Domain registrars are regulated by the global system of Regional Internet Registries.
- What do DNS records do for Cortex?
- How do I create/edit/manage my DNS records?
- What DNS records do I need for Cortex?
- What about DMARC?
What do DNS records do for Cortex?
For your Cortex integration DNS records enable our click tracking and branded unsubscribe links, establish SPF and DKIM email authorization, and allow for DMARC policies. (Learn more about SPF, DKIM, and DMARC.)
How do I create/edit/manage my DNS records?
DNS records can be set and edited inside your provider's account with relative ease. Instructions for some popular providers are linked below:
|Important: Some DNS providers do not require the domain name (e.g. yourbrand.com) in the Host values below. For example, rs.yourbrand.com should be entered as rs when you add it to your DNS.
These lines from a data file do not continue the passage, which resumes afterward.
Machine-learning estimates, not calculations

ML-r2SCAN+rVV10 run on titanium nitride (100)/titanium aluminide (110) finished: W_sep = 2.04 J/m²
ML-r2SCAN+rVV10 run on cubic copper(I) iodide (110)/rubidium oxide (111) finished: W_sep = 0.32 J/m²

Estimated by a model fitted to DFT

| formula | functional | remark | work of separation [J/m²] |
|---|---|---|---|
| Ge(100) with a TiAlN2(001) [rock salt (100)] overlayer | ML-r2SCAN+rVV10 | this method failed a lab check: work of separation | 2.1 |
| P21/c MoO2(10-1) on R-3m AgScO2(0001) | ML-r2SCAN+rVV10 | this method failed a lab check: work of separation | 1 |
| CaO2(001) with a Nb3B4(001) overlayer | ML-r2SCAN+rVV10 | this method failed a lab check: work of separation | 6.7 |
| NdSe(100) with a Pt6Si5(001) overlayer | ML-r2SCAN+rVV10 | - | 2.1 |
| Mn2Au(110) with a V3B4(112) overlayer | ML-r2SCAN+rVV10 | - | 3.4 |
| Y2C(0001) with a Mo2GaC(10-10) overlayer | ML-r2SCAN+rVV10 | - | 2.2 |
| I4/mmm MoSi2(001) on P63/mmc MnTe(10-10) | ML-r2SCAN+rVV10 | this method failed a lab check: work of separation | 0.9 |
| MgSiN2(100) with an OsSi(110) overlayer | ML-r2SCAN+rVV10 | - | 2.9 |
Machine-learning estimates, not calculations

| Crystal | Theory | Remark | Work of separation [J/m²] |
|---|---|---|---|
| ZrSi2-type HfGe$_{2}$(021) on top of fcc Pd(110) | surrogate r2SCAN+rVV10 | - | 4 |
| body-centered tetragonal In(101) on top of hexagonal YCu$_{5}$(10$\bar{1}$0) | surrogate r2SCAN+rVV10 | - | 2.1 |
| hcp Os(10$\bar{1}$1) on top of tetragonal W$_{5}$Si$_{3}$(110) | surrogate r2SCAN+rVV10 | - | 6 |
| K(110)/fluorite-structured ThO$_{2}$(110) stack | surrogate r2SCAN+rVV10 | this method failed a lab check: a work of adhesion's change between two substrates | 0.5 |
| orthorhombic Bi$_{2}$GeO$_{5}$(100) on top of orthorhombic SrBi$_{2}$Ta$_{2}$O$_{9}$(100) | surrogate r2SCAN+rVV10 | - | 2.3 |
| hexagonal LaBr$_{3}$(10$\bar{1}$0) on top of corundum-type Mg$_{4}$Nb$_{2}$O$_{9}$(0001) | surrogate r2SCAN+rVV10 | - | 0.4 |
| scheelite CaWO$_{4}$(101) on top of orthorhombic YCuS$_{2}$(100) | surrogate r2SCAN+rVV10 | - | 0.7 |
| hexagonal Zr$_{5}$Si$_{3}$(10$\bar{1}$0) on top of bcc Nb(110) | surrogate r2SCAN+rVV10 | - | 4.5 |
| hexagonal ScB$_{2}$(0001) on top of orthorhombic MoO$_{3}$(100) | surrogate r2SCAN+rVV10 | this method failed a lab check: work of separation | 5.1 |
| hexagonal C(0001) on top of CsCl-type HoHg(111) | surrogate r2SCAN+rVV10 | - | 1 |
| P6/mmm MgB2(0001) on Fm-3m YH2(111) | surrogate r2SCAN+rVV10 | - | 3.2 |
| I4/mcm Nb5Si3(101) on I-43m Pd16S7(110) | surrogate r2SCAN+rVV10 | - | 3.9 |
| tetragonal Nb$_{5}$Se$_{4}$(110) on top of tetragonal FePt(100) | surrogate r2SCAN+rVV10 | - | 2.4 |
| cubic LuMg(110) on top of chalcopyrite ZnSnSb$_{2}$(110) | surrogate r2SCAN+rVV10 | this method failed a lab check: work of separation | 1.9 |
| cubic Mo$_{3}$Ga(110) on top of bcc Mo(100) | surrogate r2SCAN+rVV10 | - | 5.4 |
| tetragonal Ba$_{2}$Nb$_{5}$O$_{9}$(001) on top of cubic LaSb(100) | surrogate r2SCAN+rVV10 | - | 0.8 |
| tetragonal Y$_{2}$BiO$_{2}$(001) on top of cubic Na$_{2}$S(111) | surrogate r2SCAN+rVV10 | this method failed a lab check: work of separation | 0.6 |
| cubic SrO(100) on top of chalcopyrite AgAlTe$_{2}$(103) | surrogate r2SCAN+rVV10 | - | 0.5 |
| hexagonal BaAg$_{5}$(0001) on top of fcc Co(111) | surrogate r2SCAN+rVV10 | - | 2.4 |
| P-6m2 MoC(11-20) on R-3m B6O(01-12) | surrogate r2SCAN+rVV10 | this method failed a lab check: work of separation | 4.7 |
| fcc Pt(110) on top of tetragonal BaSrTi$_{2}$O$_{6}$(100) [perovskite (110)] | surrogate r2SCAN+rVV10 | this method failed a lab check: work of separation | 1.7 |
| cubic LaS(100) on top of hexagonal PtSn(10$\bar{1}$1) | surrogate r2SCAN+rVV10 | - | 2.1 |
| orthorhombic FeP$_{2}$(010) on top of orthorhombic SrCaSn(001) | surrogate r2SCAN+rVV10 | - | 1.5 |
| tetragonal CoSn$_{2}$(100) on top of cubic LaRh$_{2}$(111) | surrogate r2SCAN+rVV10 | - | 2.4 |
| Pm-3m PrHg(110) on I4/mcm Cr5B3(101) | surrogate r2SCAN+rVV10 | - | 3.2 |
| P42/mnm V8N(100) on Fm-3m LaBi(100) | surrogate r2SCAN+rVV10 | - | 2.3 |
| P63/mmc Be(0001) on Pm-3n V3Si(100) | surrogate r2SCAN+rVV10 | - | 3.4 |
| anti-ThCr2Si2-type Gd$_{2}$BiO$_{2}$(001) on top of hexagonal AuSn(0001) | surrogate r2SCAN+rVV10 | - | 2.6 |
| I4/mmm Tb2O2Te(102) on Pnma Ba3GeO(010) | surrogate r2SCAN+rVV10 | - | 1 |
| tetragonal Pt$_{3}$Ge(112) on top of cubic ScPd$_{3}$(110) | surrogate r2SCAN+rVV10 | - | 3.6 |
| Fm-3m VH2(110) on Fddd Sc2Te3(001) | surrogate r2SCAN+rVV10 | this method failed a lab check: work of separation | 1.3 |
| Pm-3m VTc(100) on Ibam SiSe2(010) | surrogate r2SCAN+rVV10 | this method failed a lab check: work of separation | 2.4 |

Machine-learning estimates, not calculations

Crystal  Functional  Remark  Result
Fm-3m LuS(100) on Fm-3m ScSb(100)  ML-estimated r2SCAN+rVV10  -  separation work 0.9 J m-2
body-centered cubic tungsten(110)/hafnium(0001) interface  ML-estimated r2SCAN+rVV10  -  separation work 5.1 J m-2
Cu3Au(111) deposited on pentamolybdenum trisilicide (101)  ML-estimated r2SCAN+rVV10  this method has passed no lab check, and failed one on pairs that react  ideal work of separation (W_sep) 3.3 J m-2
titanium monoxide (20-1)/technetium(10-11) interface  ML-estimated r2SCAN+rVV10  -  separation work 3.6 J m-2
P6/mmm SrAg5(0001) on I4/mmm MoSi2(101)  ML-estimated r2SCAN+rVV10  -  separation work 2.3 J m-2
Pt2Ge(11-21)/Ti3InN(111) interface  ML-estimated r2SCAN+rVV10  -  separation work 4.2 J m-2
I4/mcm Hf2Si(101) on R-3m RbTbSe2(10-11)  ML-estimated r2SCAN+rVV10  this method failed a lab check: work of separation  separation work 1 J m-2
TiGa3(001)/BaCu2O2(001) interface  ML-estimated r2SCAN+rVV10  this method failed a lab check: work of separation  separation work 1.7 J m-2
V3Ge(111)/niobium phosphide (001) interface  ML-estimated r2SCAN+rVV10  -  separation work 4.8 J m-2
palladium monogermanide (011)/Ti3Se4(11-20) interface  ML-estimated r2SCAN+rVV10  -  separation work 0.8 J m-2
hafnium dihydride (101)/titanium dioxide (110) (P42/mnm) interface  ML-estimated r2SCAN+rVV10  this method failed a lab check: work of separation  separation work 1.7 J m-2
copper monotelluride (001)/zinc cyanamide (110) interface  ML-estimated r2SCAN+rVV10  this method failed a lab check: work of separation  separation work 0.3 J m-2
rubidium chloride (110)/praseodymium oxyselenide (01-11) interface  ML-estimated r2SCAN+rVV10  -  separation work 0.4 J m-2
terbium monotelluride (100)/gold(I) iodide (001) interface  ML-estimated r2SCAN+rVV10  this method failed a lab check: work of separation  separation work 0.6 J m-2
scandium diboride (10-11)/NdGa2(10-11) interface  ML-estimated r2SCAN+rVV10  -  separation work 2.4 J m-2
ZrNi3(10-11)/YCo5(10-10) interface  ML-estimated r2SCAN+rVV10  -  separation work 4.4 J m-2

Surrogate-model predictions

At the ML-predicted HSE06 level, a H_i interstitial beside interstitial Cu in polar orthorhombic HfO2 (remark: shallow levels aren't counted) shows a thermodynamic 0/-2 level above the valence band of 5.07 eV. At the ML-predicted HSE06 level, a defect pair of a vanadium interstitial and a F-on-C substitution in 4H-SiC [P6₃mc] shows a binding energy of the complex (F(C)⁺ + vanadiumᵢ⁺ ⇌ (F(C)-vanadiumᵢ)²⁺, energy released on pairing) of 1.1 eV.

In place of calculations or measurements, all entries below give a machine-learned model's estimate of what the named method would yield. Some random noise has been added.

For the segregation energy (best interface site versus semiconductor bulk, negative values favour pile-up) of carbon at an interstitial site at the interface that Ge(001) forms with PtGe<sub>2</sub> (CaCl2 type) (remark: an idealized interface), estimated DFT-r2SCAN yields -2.6 eV.
For the segregation energy (dopant energy at the best interface site minus that inside the semiconductor) for interstitial vanadium at the interface of Ni<sub>3</sub>Sn<sub>4</sub> on Si(111) (remark: an idealized interface), the estimated DFT-r2SCAN value is -1.6 eV.
This section concerns an interstitial vanadium atom at an interface site in the Ca/Si(001) stack (remark: an idealized interface), whose segregation energy per dopant atom in estimated DFT-r2SCAN is -1.4 eV.
Modelling the iron interstitial at the interface that SiGe(001) forms with NiSi (remark: an idealized interface) with estimated DFT-r2SCAN, one finds that the interfacial dopant segregation energy is -2.2 eV.
Going by estimated DFT-r2SCAN, the interfacial segregation energy for an extra zirconium atom between lattice sites at the interface that Si(110) forms with LaGe (remark: an idealized interface) should be about -2.7 eV.
Going by estimated DFT-r2SCAN, the interface segregation energy (referenced to the dopant inside the semiconductor, negative if the best interface site attracts it) for the tin-on-Si substitution at the TiIr/Si(001) interface (remark: an idealized interface) should be -0.30 eV.
For bismuth at a site normally held by Ge sitting between the Yb film and the Ge(110) surface (remark: an idealized interface), we find the estimated DFT-r2SCAN dopant segregation energy (best interface site relative to the semiconductor interior, negative if the interface is preferred) to be about -2.6 eV.
The estimated DFT-r2SCAN segregation energy per atom (most stable interface position minus a position inside the semiconductor) for one scandium atom in an interstitial position at the NbPt<sub>2</sub> (relaxed from COD 1523673)/Si(110) interface (remark: an idealized interface) is about -3.0 eV.
For the segregation energy (dopant energy at the best interface site minus that inside the semiconductor) of the tantalum interstitial located at the Ge(001)/LaSi boundary (remark: an idealized interface), estimated DFT-r2SCAN yields -3.3 eV.
What does estimated DFT-r2SCAN give for the bulk-to-interface transfer energy (dopant energy at the best interface site minus that in the semiconductor) of an interface between YGe and Si(111) containing a single fluorine interstitial (remark: an idealized interface)? -1.74 eV.
Entry for one sodium atom in an interstitial position at the interface between Mg and Si(001) (remark: an idealized interface): estimated DFT-r2SCAN segregation energy (minimum dopant energy over interface sites minus its energy within the semiconductor) = -0.50 eV.

Calculated results with some random noise added

baddeleyite-type HfO2, fluorine substitutional on oxygen (FO) by approximate HSE06 -> transition level above valence band (+1/0) 5.75 eV
HfZrO4 (space group Pc), tungsten–lanthanum defect pair (WHf–LaHf), ordered alloy by approximate HSE06 -> transition level above valence band (0/-1) 4 eV
β-Ga2O3, oxygen–oxygen defect pair (O_i–O_i) by approximate HSE06 -> transition level above valence band (+2/0) 0.92 eV
4H-SiC (space group P63mc), vacancy–boron defect pair (VC–BSi) by approximate HSE06 -> transition level above valence band (0/-1) 2.78 eV
cubic Y2O3, hydrogen–fluorine defect pair (H_i–F_O) by approximate HSE06 -> transition level above valence band (+2/0) 3.16 eV
baddeleyite (ZrO2), niobium–nitrogen defect pair (NbZr–NO) by approximate HSE06 -> transition level above valence band (0/-1) 4.36 eV
wurtzite ZnO (space group P63mc), S on O's site next to a vacancy of Zn by approximate HSE06 (remark: S_O–v_Zn can rearrange into a lower defect) -> transition level above valence band (0/-2) 1.92 eV
diamond cubic Si (space group Fd-3m), Al on Si's site next to Al on Si's site by approximate HSE06 -> transition level above valence band (-1/-2) 0.64 eV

Machine-learning estimates, not calculations

Crystal; Space group; Case; Method; Result
Y2O3; -; vacancy-assisted Te on O sites (with V_O) [0], bixbyite; ML-r2SCAN; activation energy for migration 2.65 eV
Al2O3; R-3c; vacancy-mediated selenium diffusion, corundum, on O's site, paired with a vacancy of O, charge +2; ML-HSE06; hopping barrier for long-range diffusion 2.76 eV
ZnSe; F-43m; Ti hopping via vacancies, zinc-blende, on Zn's site, paired with a vacancy of Zn, charge 0; ML-predicted r2SCAN; activation energy for migration 1.52 eV
SiO2; -; H_i in charge state +1, α-quartz; ML-estimated HSE06; diffusion barrier 0.44 eV
ZnS; -; Al substituting Zn and migrating via a Zn vacancy with charge -1, zinc-blende; ML-estimated r2SCAN; long-range migration barrier 1.63 eV
rhombohedral LaAlO3; -; In in interstitial configuration with charge +1; ML-r2SCAN; migration energy 1.09 eV
NiSi2; Fm-3m; vacancy-mediated Sb diffusion, fluorite-type, on Si's site, paired with a vacancy of Si; surrogate r2SCAN; activation energy for migration 1.74 eV
HfO2; Pca21; P_O-V_O pair, q = +1, polar orthorhombic; estimated HSE06; migration barrier 1.76 eV
rhombohedral YOF; -; +1 state of Ru interstitial; surrogate r2SCAN; migration energy 2.04 eV
ZrO2; P42/nmc; Be migration by the vacancy mechanism, tetragonal, on Zr's site, paired with a vacancy of Zr, charge -6; surrogate r2SCAN; activation energy for migration 2.2 eV
4H-SiC; -; In substituting Si and migrating via a Si vacancy in the +1 charge state; ML-predicted r2SCAN; migration barrier 6.7 eV
orthorhombic YF3; -; mobile interstitial As in charge state +5; ML-estimated HSE06; hopping barrier for long-range diffusion 2.34 eV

Estimated by a model fitted to DFT

According to surrogate HSE06, the first-neighbour pair formed by a single Y atom replacing Zr and Na at a site normally held by Hf in HfZrO4 (Pc) (an ordered alloy) has a binding energy (Fermi level at the host's own trapped hole's level) of 0.68 eV.

At the ML-predicted HSE06 level, the Si_Al-Cu_i complex in α-Al2O3 (remark: shallow levels aren't counted) shows a +4/+3 level, VBM-referenced of 0.43 eV.

At the ML-predicted HSE06 level, Cl substituting for C and the Si interstitial on neighbouring sites in 3C-SiC shows a defect-pair binding energy for Cl_C(+1) + Si_i(+2) → Cl_C–Si_i(+3) of -0.58 eV.

According to ML-predicted HSE06, As at a Ga site paired with a Ge_Ga substitution in zinc-blende GaAs (F-43m) has a binding energy (positive if they attract) (between neutral defects) of 0.08 eV.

Estimated by a model fitted to DFT

monoclinic HfO2 (P2_1/c, No. 14), Nb–C complex (Nb_Hf–C_i)
functional: surrogate hybrid DFT (HSE06)
remark: shallow levels aren't counted
transition level ε(3+/+) measured from the VBM: 2.67 eV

Rough figures, taken from calculations and perturbed at random.

The approximate r²SCAN number for the migration barrier (in all three dimensions) of Ti_i migration in bixbyite yttrium oxide (+4 charge state) (remark: r2SCAN's barrier changed by -0.51 eV from the smaller supercell to the larger, so it may not be converged in the cell's size) is 1.36 eV.
With exchange and correlation described by approximate HSE, the binding energy (positive if they attract) (Ge_Si(0) + N_Si(0) → Ge_Si–N_Si(0)) for Ge on Si's site next to N on Si's site in diamond cubic Si (Fd-3m) is about 0.42 eV.
Applied to a complex of an In substitutional on Hf and interstitial H in m-hafnium oxide, approximate r²SCAN gives the metastable transition level above valence band (0/-1) as about 4.62 eV.
Entry for a complex of a Re substitutional on W and interstitial H in 2H-tungsten diselenide (remark: the donor level of Re_W is probably too deep): approximate HSE binding energy (positive if they attract) (between neutral defects) = about 0.9 eV.

Estimates for ideal, clean interfaces

body-centered cubic V(110) deposited on tetragonal InGaSb2(100) [zincblende (110)] was studied in surrogate r²SCAN+rVV10 (remark: this method failed a lab check: work of separation), where its W_sep equals 2.41 J m⁻².

Within surrogate r²SCAN+rVV10, cubic TaIr3(100) deposited on B2 PrHg(111) is found to have a W_sep of 3.76 J m⁻².

Within surrogate r²SCAN+rVV10, hexagonal Ru(10-10) deposited on rhombohedral RbLuSe2(10-14) (remark: this method failed a lab check: work of separation) is found to have a W_sep of 1.81 J m⁻².

cubic BaZrO3(110) deposited on rhombohedral BaTiO3(11-20) was studied in surrogate r²SCAN+rVV10, where its W_sep equals 3 J m⁻².

Within surrogate r²SCAN+rVV10, polar orthorhombic ZrO2(100) deposited on monoclinic TiS3(001) is found to have a W_sep of 0.33 J m⁻².

Within surrogate r²SCAN+rVV10, hexagonal Sr(10-10) deposited on orthorhombic Ca2SnO4(010) (remark: this method failed a lab check: work of separation) is found to have a W_sep of 2.77 J m⁻².

rock-salt NbN(100) deposited on orthorhombic Na2PtO2(010) was studied in surrogate r²SCAN+rVV10 (remark: this method failed a lab check: work of separation), where its W_sep equals 1.46 J m⁻².

Within surrogate r²SCAN+rVV10, L12 NbRh3(100) deposited on hexagonal Tm(10-10) is found to have a W_sep of 4.46 J m⁻².

cubic LaRu2(111) deposited on α-Li2O(111) was studied in surrogate r²SCAN+rVV10 (remark: this method failed a lab check: work of separation), where its W_sep equals 0.96 J m⁻².

Within surrogate r²SCAN+rVV10, W5Si3-type V5Si3(110) deposited on tetragonal Ca4As2O(001) (remark: this method failed a lab check: work of separation) is found to have a W_sep of 1.45 J m⁻².

Within surrogate r²SCAN+rVV10, orthorhombic HfSi2(010) deposited on bcc Cr(111) is found to have a W_sep of 4.17 J m⁻².

B2 SmRh(100) deposited on tetragonal Ti5Si4(001) was studied in surrogate r²SCAN+rVV10, where its W_sep equals 4.58 J m⁻².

What DNS records do I need for Cortex?
You will need 5 CNAME records for your Cortex integration. Examples are shown below:
- rs.yourbrand.com - This enables our click tracking in emails.
- unsub.yourbrand.com - This enables unique unsubscribe links for your brand.
- resci1.yourbrand.com - This enables us to "sign" your emails as an authorized sender.
- ctct1 & ctct2._domainkey.yourbrand.com - These are your Domain Key Identifiers for DKIM validation.
Contact tech support if you do not know your domain key values.
What about DMARC?
DMARC is an optional record that sets policies for Mailbox Providers to follow if any message from an @yourdomain.com email does not pass SPF and DKIM authorizations.
These policies are designed to catch messages pretending to come from your brand (such as phishing attacks). DMARC records can contain varying levels of instruction ranging from "none" (do nothing) to "reject."